At the right company, hiring committees can be incredibly valuable.

Hiring committees allow consistency in the process. Every candidate goes through the same decision-making group and will hopefully get held to the same standard. (Even if the company is large enough to merit multiple hiring committees, it’s still much easier to standardize a small group of hiring committees than a large group of interviewers.)

These committees have high standards, even in high-pressure times. Hiring committees avoid issues where teams might drop their standards because they’re desperate to hire someone. That person might be a value-add in the short term but be detrimental in the long run.

Hiring committees are somewhat less subject to group dynamics issues in decision-making. When interviewers make decisions, the first person who says, “I didn’t like him” might influence others to downgrade their opinion too. This is mitigated somewhat by making people writing down some impression of their opinions. It’s mitigated even more when decisions are made by a hiring committee. All the evidence about the candidate is right in front of us, so decisions are a bit less subject to unfair influence. Group dynamic issues still play a role, though.
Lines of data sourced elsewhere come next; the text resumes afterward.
Compound & Space group & experiment & Functional & Result \\
\hline
monoclinic Na3Mn2USe6 & C2/m & - & r²SCAN & Mn magnetic moment 4.42 Bohr magnetons; U magnetic moment 1.54 Bohr magnetons \\
orthorhombic NiPt & Cmcm & Ni0.5Pt0.5 (alloy, Fm-3m): ordered moment 0.28 μB (for Ni, magnetic diffuse neutron scattering), ordered moment 0.17 μB (for Pt, magnetic diffuse neutron scattering) & r²SCAN & Ni magnetic moment 1.05 Bohr magnetons; Pt magnetic moment 0.37 Bohr magnetons \\
tetragonal Bi2Cu2PuO4S2 & I4/mmm & - & r²SCAN & Cu magnetic moment -0.05 Bohr magnetons; Pu magnetic moment 3.83 Bohr magnetons; S magnetic moment -0.03 Bohr magnetons \\
cubic Y6In2N & Fm-3m & - & r²SCAN & Y magnetic moment 0.03 Bohr magnetons \\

Rb5Li6B11O22 [C2] by revPBE -> V/N 13.4 Å³/atom [lab value: volume 12.34 Å³/atom (153 K, diffraction)]
cubic Laves phase ZrFe2 by r2SCAN+D3 -> aggregate shear modulus 87.4 GPa, isotropic Young's modulus 217 GPa, polycrystalline Poisson's ratio ν 0.241, elastic stiffness c11 238 GPa, elastic stiffness c12 90.1 GPa, elastic stiffness c13 90.1 GPa [lab value: shear modulus 75.6 GPa (longitudinal and transverse sound velocities), Young's modulus 186 GPa (polycrystal, sound velocities), Poisson's ratio 0.26 (polycrystal, derived from the sound-velocity E and G of Okada et al.)]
{"formula": "cubic SnRh2Sc (331) surface", "sg": "Fm-3m, no. 225", "xc": "DFT-r2SCAN", "surface energy γ [J m⁻²]": 1.45}
{"formula": "rhombohedral PdK2Br3F3", "sg": "R3m, no. 160", "xc": "DFT-r2SCAN", "ion-clamped dielectric constant (r²SCAN)": 3.23}
{"formula": "monoclinic CrSc2MnN4", "sg": "C2, no. 5", "xc": "HSE06+D3", "largest local moment [μB]": 3.41, "magnetization [T]": 0.00}
{"formula": "RbLa2Pt3As3", "sg": "P-6m2", "xc": "DFT-r2SCAN", "E_form [eV atom⁻¹]": -1.16}
{"formula": "rhombohedral AlNaS2", "sg": "R-3m, no. 166", "xc": "DFT-r2SCAN", "calculated smallest direct band-gap energy Eg,dir [eV]": 3.66}
{"formula": "Li7LaGe2", "sg": "R-3m", "case": "no spin", "xc": "r2SCAN+rVV10", "calculated VBM–CBM gap [eV]": 0.00}
{"formula": "tetragonal LiCsTe", "sg": "P4/nmm, no. 129", "xc": "DFT-HSE06", "calculated smallest direct band-gap energy Eg,dir [eV]": 3.14}
{"formula": "Mn2TcO4", "sg": "Imm2", "xc": "r2SCAN+U", "mean atomic volume [Å^3/atom]": 11.6}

First-principles data

| formula | space group | system | theory | remark | formation enthalpy [eV] |
|---|---|---|---|---|---|
| Au1 Mg2 Pt5 | #55 | neutral Au-on-Pt antisite (site 2 of 3), 32-atom supercell, elemental reference states | PET-OMat-S (machine-learned potential) | - | 0.1 |
| Cu4 Ga3 O8 Sc1 | #10 | neutral O vacancy (site 3 of 4), 32-atom supercell, elemental reference states | HSE06 | doubtful: it includes the strain energy of another functional's geometry | 5.1 |
| Cd4 S6 Se1 Zn3 | #160 | neutral S vacancy (site 6 of 6), 42-atom supercell, elemental reference states | PBEsol+D3 | doubtful: it includes the strain energy of another functional's geometry | 3.8 |
| Ca1 Ni4 Sb2 | #136 | neutral Ca vacancy, 28-atom supercell, elemental reference states | SOGGA11 | doubtful: it includes the strain energy of another functional's geometry | 1.9 |
| Bi4 Sb2 Se1 Te8 | #156 | neutral Te vacancy (site 2 of 8), 45-atom supercell, elemental reference states | LDA | doubtful: it includes the strain energy of another functional's geometry | 2.0 |
| Al2Te3 | I41md | neutral Te vacancy (3-fold site), 40-atom cell, Te-rich | HSE06 | - | 3.0 |
| C2 Cu1 N1 Zr4 | #166 | neutral C-on-N antisite, 32-atom supercell, elemental reference states | r2SCAN+SOC | doubtful: it includes the strain energy of another functional's geometry | 1.7 |
| C5 Si2 Ti2 W1 | #160 | neutral Si vacancy (site 1 of 2), 40-atom supercell, elemental reference states | r2SCAN | - | 6.2 |
| Ag1 As1 O1 S1 | #4 | neutral As-on-S antisite (site 1 of 2), 32-atom supercell, elemental reference states | HSE06 | doubtful: it includes the strain energy of another functional's geometry | 1.7 |
| Ga4 Ni3 Y2 Zn1 | #115 | neutral Ni vacancy (5-fold site), 30-atom supercell, elemental reference states | r2SCAN+rVV10 | doubtful: it includes the strain energy of another functional's geometry | 1.0 |
| HfTa2SnSe8 | P2/m | neutral Ta interstitial, 36-atom cell, from the pure elements | PET-MAD-S 1.6 (machine-learned potential) | doubtful: it includes the strain energy of another functional's geometry | -0.2 |
| CaPdGa2Ge | I4mm | neutral B interstitial, 25-atom cell, from the pure elements | HSE06 | doubtful: it includes the strain energy of another functional's geometry | 2.5 |
| Ge1 Pt1 Te1 | #29 | neutral Te-on-Ge antisite, 24-atom supercell, elemental reference states | r2SCAN+SOC | doubtful: it includes the strain energy of another functional's geometry | 1.3 |
| In4Al3As6Sb | Cm | neutral As vacancy (site 3 of 6), 42-atom cell, from the pure elements | SevenNet-l3i5+D3(BJ) (machine-learned potential) | - | 1.5 |
| Cr1 Fe3 Nb2 | #166 | neutral Fe vacancy, 24-atom supercell, elemental reference states | PET-OMat-S (machine-learned potential) | - | 2.0 |
| Ga4 Ir3 Pt1 | #123 | neutral Ga vacancy (14-fold site), 32-atom supercell, elemental reference states | r2SCAN | - | 1.7 |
DFT results

interstitial carbon close to the interface of SiO<sub>2</sub> with the (11-20) face of 4H-SiC, 6.4 Å into the 4H-SiC from interface 1, bonded to 1 C + 2 Si at charge +2, bonded to 1 C + 3 Si at charge -2 | HISS (remark: one site in one model; shallow levels aren't counted) | stable charge with the Fermi level at the VBM of 4H-SiC: 2 e | stable charge with the Fermi level at the CBM of 4H-SiC: -2 e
CoCu2S8Ti3 (R-3m, #166), Br_{S} (next to 1 Cu and 3 Ti), 1 of 16 replaced by DFT-HSE06 => total spin moment ms of the cell 2.974 μ_B, maximum atom-resolved spin moment 2.033 μ_B
CaCdI4 (C2/m, #12), Te_{I} (next to 1 Ca and 2 Cd), 1 of 24 replaced by rVV10 => energy of substitution 2.18 eV
HfO6ScTa (P4_2nm, #102) by DFT-HSE06 => calculated widest DOS gap near the Fermi level EF 5.109 eV, calculated energy of the lowest unoccupied state relative to the highest occupied state 5.109 eV
GaIr2Ni5 (Fmmm, #69) by DFT-PBEsol => B0 249 GPa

Simulation summary

According to r2SCAN, Hf5Tc2Ni3Sb5 (space group C2) has a volume of 20 Å³ per atom.
At the r2SCAN+D4 level, orthorhombic TiO(SO4) (titanium oxide sulfate) (space group Cmc21, #36) shows a volume of 13 Å³ per atom. As measured, TiO(SO4) (Pnma) has a volume of 12.95 Å³/atom (298 K, diffraction).
According to r2SCAN, tetragonal ScCoBN (space group P4/nmm, #129) has a volume of 10 Å³ per atom.
According to r2SCAN, rhombohedral LaNi3H6 (space group R-3m, #166) has a volume of 8 Å³ per atom.
At the r2SCAN level, tetragonal ScZn2Ge (space group P4/mmm, #123) shows a volume of 16 Å³ per atom.
According to r2SCAN, hexagonal BiGaO3 (space group P63, #173) has a volume of 14 Å³ per atom.
According to r2SCAN+D4, tetragonal AsIO4 (space group P4/n, #85) has a volume of 16 Å³ per atom.
At the r2SCAN level, rhombohedral Ti5C3N2 (space group R-3m, #166) shows a volume of 10 Å³ per atom.
According to LDA, orthorhombic Pb2HfO4 (space group Fmm2, #42) has a volume of 15 Å³ per atom.
At the r2SCAN level, orthorhombic Mg2Pd (space group Pnma, #62) shows a volume of 18 Å³ per atom.
At the r2SCAN+rVV10 level, orthorhombic Cs3NbSe2S2 (space group Fmm2, #42) shows a volume of 38 Å³ per atom.
According to r2SCAN, trigonal SrTiTa2S6 (space group P-31m, #162) has a volume of 22 Å³ per atom.
At the r2SCAN+rVV10 level, La3Ge3Cl2 (space group C2/m) shows a volume of 26 Å³ per atom. Experimentally, La3Ge3Cl2 (C2/m) has a volume of 25.76 Å³/atom (diffraction).
According to r2SCAN+rVV10, cubic Li2ZnSb (space group F-43m, #216) has a volume of 18 Å³ per atom.
At the r2SCAN+rVV10 level, trigonal ZrV2O6F2 (space group P-3m1, #164) shows a volume of 15 Å³ per atom.
At the r2SCAN level, DyTl3 (space group Pm-3m) shows a volume of 26 Å³ per atom.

First-principles data

Task: estimate the SCAN result for Hf5Al2C3 (space group R-3m) (-3.6% biaxial strain in the (0001) plane) (remark: doubtful).
Answer: mean density of states in a window of roughly ±0.2 eV centred on E_F 0.280 states/eV per atom

Q: What does PBE give for Ti3Zn (space group Pmm2, No. 25) (-0.75% isotropic strain within the (001) plane)?
A: The mean density of states in a window of roughly ±0.2 eV centred on E_F is 1.089 states/eV per atom, the Fermi-surface average of v_F is 1.465 10⁵ m/s, the E_strained − E_unstrained is 1.512 meV/atom and the direction-averaged in-plane stress σ_ip (positive for tension) is -1.426 GPa.

Q: What does PBE give for D022 TaAl3?
A: The mean density of states in a window of roughly ±0.2 eV centred on E_F is 0.155 states/eV per atom and the Fermi-surface average of v_F is 3.499 10⁵ m/s.

Q: What does LDA give for FeB-type TiSi (space group Pnma) (-3% uniaxial strain along [100])?
A: The mean density of states in a window of roughly ±0.2 eV centred on E_F is 0.289 states/eV per atom, the E_strained − E_unstrained is 7.743 meV/atom and the tension-positive uniaxial stress is -5.755 GPa.

Task: estimate the PBE result for AgAu4Sn (space group P-6m2, No. 187).
Answer: mean density of states in a window of roughly ±0.2 eV centred on E_F 0.235 states/eV per atom

Q: What does r2SCAN give for ScNi2 (space group Fd-3m, No. 227) (+1% isotropic strain within the (001) plane)?
A: The mean density of states in a window of roughly ±0.2 eV centred on E_F is 0.697 states/eV per atom, the E_strained − E_unstrained is 1.664 meV/atom and the direction-averaged in-plane stress σ_ip (positive for tension) is 1.963 GPa.

Q: What does PBE give for LuIn3 (space group Pm-3m, No. 221) (lattice fixed to that of LaIn3) (remark: doubtful)?
A: The mean density of states in a window of roughly ±0.2 eV centred on E_F is 0.418 states/eV per atom and the Fermi-surface average of v_F is 7.984 10⁵ m/s.

Q: What does PBE give for an atomically thin sheet of Ga6SSe2Te6?
A: The mean density of states in a window of roughly ±0.2 eV centred on E_F is 0.321 states/eV per atom.

Q: What does PBE give for ScTe2Sb3Se (space group R3m, No. 160) (-3% isotropic strain within the (10-10) plane) (remark: doubtful)?
A: The mean density of states in a window of roughly ±0.2 eV centred on E_F is 0.224 states/eV per atom.

Task: estimate the PW91 result for SnSi2 (space group I4/mmm).
Answer: mean density of states in a window of roughly ±0.2 eV centred on E_F 0.485 states/eV per atom, Fermi-surface average of v_F 11.67 10⁵ m/s and relative energy vs. the P-3m1 polymorph 216.6 meV/atom

Task: estimate the PBE result for a sheet of FeVSe2Te2 (on the lattice of FeVS2Te2) (remark: doubtful).
Answer: mean density of states in a window of roughly ±0.2 eV centred on E_F 0.376 states/eV per atom

Task: estimate the AM05 result for NiMo3 (space group P2/m, No. 10) (lattice fixed to that of WMo3).
Answer: mean density of states in a window of roughly ±0.2 eV centred on E_F 1.095 states/eV per atom and Fermi-surface average of v_F 2.926 10⁵ m/s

First-principles data

- BrPoRh, 2D form: HSE06 hybrid DFT electron affinity (EA) 3.77 eV
- Hf2TiGa2 (space group P4/mbm): DFT (PBEsol) average DOS within approximately ±0.4 eV of the Fermi level 1.002 states/eV per atom, spin polarisation near the Fermi level -1.21 %, maximum local spin moment 0.490 μ_B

Calculated properties

* monoclinic Ga₃Al₅As₈ (space group #8): PBE hole mass (harmonic mean over directions) 0.150 m_e
* orthorhombic HfTiSi₂ (space group #31), Al incorporated on the Si sublattice (next to 3 Hf, 2 Si and 4 Ti), 1 in every 16 substituted: PBE density of states within about 0.4 eV of the Fermi level 0.373 states/eV per atom
* 2H-WSSe (space group P63mc), sheet, 3 layers: rev-vdW-DF2 (remark: doubtful) electron affinity 5.49 eV
* beta-H₂CdO₂, freestanding sheet, number of layers: 2: GLLB-SC computed band gap 4.49 eV [experiment: H2CdO2 (P-3m1): band gap 4.45 eV (nanostructure, 40 nm, optical absorption)]
* MgTlH3 (space group Pm-3m), Cd substituting for Tl, 1 in 8: LDA (remark: doubtful) net spin moment of the cell 0.406 μB, largest spin moment on one atom 0.109 μB
* montroydite (mercury monoxide), N incorporated on the O sublattice, 1 in every 16 substituted: SevenNet-0+D3(BJ) (machine-learned potential) substitution energy 3.27 eV
* monoclinic zirconium digermanide (space group #11): r²SCAN density of states within about 0.4 eV of the Fermi level 0.246 states/eV per atom
* orthorhombic NbSi₂C₃ (space group #36): PBE formation energy 0.00 eV per atom
* orthorhombic Ti₂SiGe (space group #47), Zn incorporated on the Si sublattice, 1 in every 8 substituted: LDA (remark: doubtful: it includes the strain energy of another functional's geometry) substitution energy 0.50 eV
* HfSSe, Cl substituting for Se (site 1 of 3) in a sheet, 1 in 9: LDA work function 5.32 eV
* B2 NiMn (space group #221), (110) facet, film thickness 8.1 Å: WC work function 4.50 eV
* triclinic titanium(III) bromide (space group #2), freestanding sheet, number of layers: 1: PBE+D3(BJ) net magnetic moment 0.25 μB per atom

ordered MoS0.5Se1.5 in P3m1, No. 156, biaxial ε_∥ = +3%, (0001) plane / r2SCAN+D3(BJ) / lowest zone-centre optic mode frequency (negative when imaginary): 26.19 cm^-1
Fe2Cr3O12 in P21/c, No. 14, cell parameters taken from Fe2Se3O12 / r2SCAN / lowest zone-centre optic mode frequency (negative when imaginary): 55.60 cm^-1
Cd6S2SeTe3 in Cm, No. 8 / AM05 / lowest zone-centre optic mode frequency (negative when imaginary): 28.94 cm^-1
ordered Mg0.6Hg0.4S0.8Se0.2 in I-4m2, No. 119 / PET-OMat-S (machine-learned potential) / lowest zone-centre optic mode frequency (negative when imaginary): 17.14 cm^-1
ordered Cs0.5K0.5CaBi in P4mm, No. 99 / PET-OMat-S (machine-learned potential) / lowest zone-centre optic mode frequency (negative when imaginary): 41.19 cm^-1
PtAu4Mg4 in I4/mmm, No. 139 / EAM (force field) (remark: doubtful: it relaxed to a cell whose proportions differ from the given one's by over 8%) / lowest zone-centre optic mode frequency (negative when imaginary): 25.98 cm^-1
Au2Ag4Sn3 in P-1, No. 2 / PET-OMAD-S (machine-learned potential) / lowest zone-centre optic mode frequency (negative when imaginary): 33.85 cm^-1
HfAlCN in P3m1, No. 156 / MACE-MPA-0 (machine-learned potential) / lowest zone-centre optic mode frequency (negative when imaginary): -153.1 cm^-1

First-principles data

We ran M05-2X on a substitutional S impurity at the O site (S_{O}) (site 1 of 3) in Sr2GeO4 (strontium orthogermanate) (Ama2, no. 40) (1 in 24) (remark: doubtful: the cells may differ in a second way, such as a distortion that only some of them made, so their differences needn't come from the stated change) and found that its calculated largest eigenvalue gap in the neighborhood of the Fermi level is 7.340 eV and its calculated E_gap (HOMO-LUMO) is 7.340 eV. We ran r2SCAN meta-GGA on Zr2Nb2C3 (C2/m, no. 12) and found that its Debye temperature from elastic constants is 618.1 K. When the (110) surface of WMo2Co2 (I4mm) (10.9 Å film) is calculated with r²SCAN+rVV10, the work function Φ is 5.08 eV. We ran HSE06 hybrid DFT on the (11-20) surface of YAlCO (R-3m, no. 166) (8.6 Å film) and found that its E_surf is 1.87 J/m².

First-principles data

crystal; case; theory; remark; energetically favored charge state with the Fermi level at the top of the valence band of amorphous InGaZnO4 [e]; stable charge state at the CBM of amorphous InGaZnO4 [e]
O vacancy decorated with 2 H near the interface of amorphous SiO2 on amorphous InGaZnO4 (model no. 2); z = 0.4 Å into amorphous SiO2, with z = 0 at interface 1; HISS; "one site in one model; shallow levels aren't counted; the passivant doesn't stay bonded at the defect; includes a wider rearrangement of the stack; its depth differs with its charge"; 4; 0.00
V_O–2H complex near the interface of a-Al2O3 on a-InGaZnO4; z = 1.5 Å into amorphous InGaZnO4, with z = 0 at interface 1; HSE; "one site in one model; shallow levels aren't counted; the passivant doesn't stay bonded at the defect; includes a wider rearrangement of the stack"; 4; 2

Computed values

compound & space group & functional & lowest ω$_{opt}$(Γ) (< 0 if imaginary) [cm⁻¹] & mean high-frequency relative permittivity & directionally averaged long-wavelength refractive index \\
\hline
Sr$_2$ZnCdO$_2$Te$_2$ & Cm, monoclinic & PBEsol & 30.32 & 6.089 & 2.467 \\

Calculations on V₃SnO₈ (P2) (+2.25% biaxial strain in the (100) plane) with DFT (PBEsol) yield a net moment of 0.25 μB/atom.
Calculations on Cs₂CuAuC₄ (P4/mmm) with r2SCAN meta-GGA yield a mean electron mass of 0.41 m_e.
Calculations on Hf₄TiV (Amm2) with r2SCAN meta-GGA yield a calculated band gap of 0.00 eV.
With vdW-DF3-opt2, we obtain for GeSi5N8 (I-4) an energy of formation of -0.99 eV/atom.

If you want to review, evaluate, or change your hiring process, it’s much easier to do that with hiring committees in place. Everyone’s getting funneled through one place, which means I can gather the information about interviews from that place. It’s much harder when I need to talk to tons of interviewers about what they’re doing. If the process gets changed, the hiring committee can be there to enforce the changes.

Of course, in order for it to work well, the hiring committee must actually have the skills to evaluate the candidates. That works well in, for example, a large tech company where software engineers tend to be hired primarily on fundamental skills (problem solving, coding, etc) and less on specific knowledge.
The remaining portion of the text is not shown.